Living Secrets

With no where else to go I turn to the internet to vent the secrets and lies I find myself tangled in. Loves never been an easy thing, but it has always been entertaining.

Can’t sleep at all

My minds going a mile a minute im happy im mad im confused. I kinda feel like I may be having a slight breakdown but with no recollection as to y… I feel like a what not a who an object to be used (PS nothing brought on any of this just lying in bed looking into darkness…. im a mess)

Simple minded

I’ve always been simple. I’ve always been slow. I’ve always had my “moments”. I’ve never been a fool.

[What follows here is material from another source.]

At the r2SCAN+D3(BJ) level, FrCsAgInCl6 in F-43m, cubic (remark: doubtful) shows a directional harmonic mean hole mass ⟨1/mh*⟩⁻¹ of 0.708 m_e.

At the PBEsol level, AgSn2 intermetallic in Fm-3m, cubic (-0.8% equibiaxial strain in (111)) (remark: doubtful) shows a density of states within about 0.2 eV of the Fermi energy of 0.515 states/eV per atom and a mean Fermi speed of 10.30 10⁵ m/s.

At the r2SCAN+rVV10 level, Pt3MoSe2Te6 in P3m1, trigonal shows a mass density of 8.987 g/cm³, a ⟨dNN⟩ of 2.677 Å, an a-axis length of 3.698 Å, a cell parameter along the c axis of 25.03 Å and an average of the 6 shortest interatomic distances from the Pt site of 2.655 Å.

According to r2SCAN+SOC, In5GaS8 (indium gallium sulfide) in I-4, tetragonal (P = 6 GPa) has an atomic volume of 20.0 Å^3/atom.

I’m brave, scared, strong, weak, smart, dumb, whole, broken, happy, sad, confused, used, angry, content, high, sober, drunk, dying, living, laughing, crying…. I’m empty and lost in need of salvation my mind if full but blank and if u think u understand what u see here u cant even start. I used to be one now I’m 2 some times I’m one up one down one me the other i dont know who. This is my mind sometimes i lose it this time I’m lost.

3 years yet still scared?

How can I still be so scared of my stupid evil ass licking cunt faced douche of an ex that if I only THINK I see him in public I feel the need to hide, cry run or finally walk up and get my peace by fully bitch flipping and tearing that disgusting piece of shit a new one. I probably should mention I saw my ex on the skytrain, lucky me. I was so scared he’d see me and talk to me I started to shake cry and hopped right of the train (thank god they come every 5 or so min). I felt so pathetic I have so many things to say… ugh Bandaid I need u a field and some yelling screaming and crying… please don’t let me punch a tree it hurts.

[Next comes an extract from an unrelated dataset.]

Simulation summary

With PBEsol, we obtain for β-manganese dioxide (100) (P42/mnm, #136) (6.7 Å film) (remark: not the ground state) a net magnetic moment μ of 1.0 Bohr magnetons per atom.

Calculations on Sr2CoReO6 (I4/m) with PBE (remark: not the ground state) yield a net magnetic moment μ of 0.2 Bohr magnetons per atom.

Measurements on Ni (phase not stated) find a saturation moment per atom of 0.62 μB (total moment, spin plus orbital). Calculations on hcp nickel (P63/mmc, #194) with r2SCAN yield a net magnetic moment μ of 0.7 Bohr magnetons per atom.

With LDA, we obtain for an ultrathin sheet of MnFeSSe (Pmm2, #25) (2 layers) (remark: doubtful: the cells may be in different spin or electronic states, so their differences needn't come from the stated change) a net magnetic moment μ of 0.2 Bohr magnetons per atom.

PS text me when u read this baby doll <3

Bleah

Wishing I could spend the 14the with a super amazing man <3 ill for sure be thinking about him the whoollleee day and ill hopefully Skype with him that night ;p just sayin lol

Hey Ginger

U should vent ur cheesy on me and send flowers to my work Valentine’s day :p (fucking chick flicks Nicole I blame u)

Well

Ya today’s a write off woke up to stress and the sound of a pissed off 3 year old yup back to bed for another 2-1000000000000 hours

Bleah

I’m getting that knotted feeing in my tummy =( but oh well I know everythings fine. I stress to much time to chill and sleep.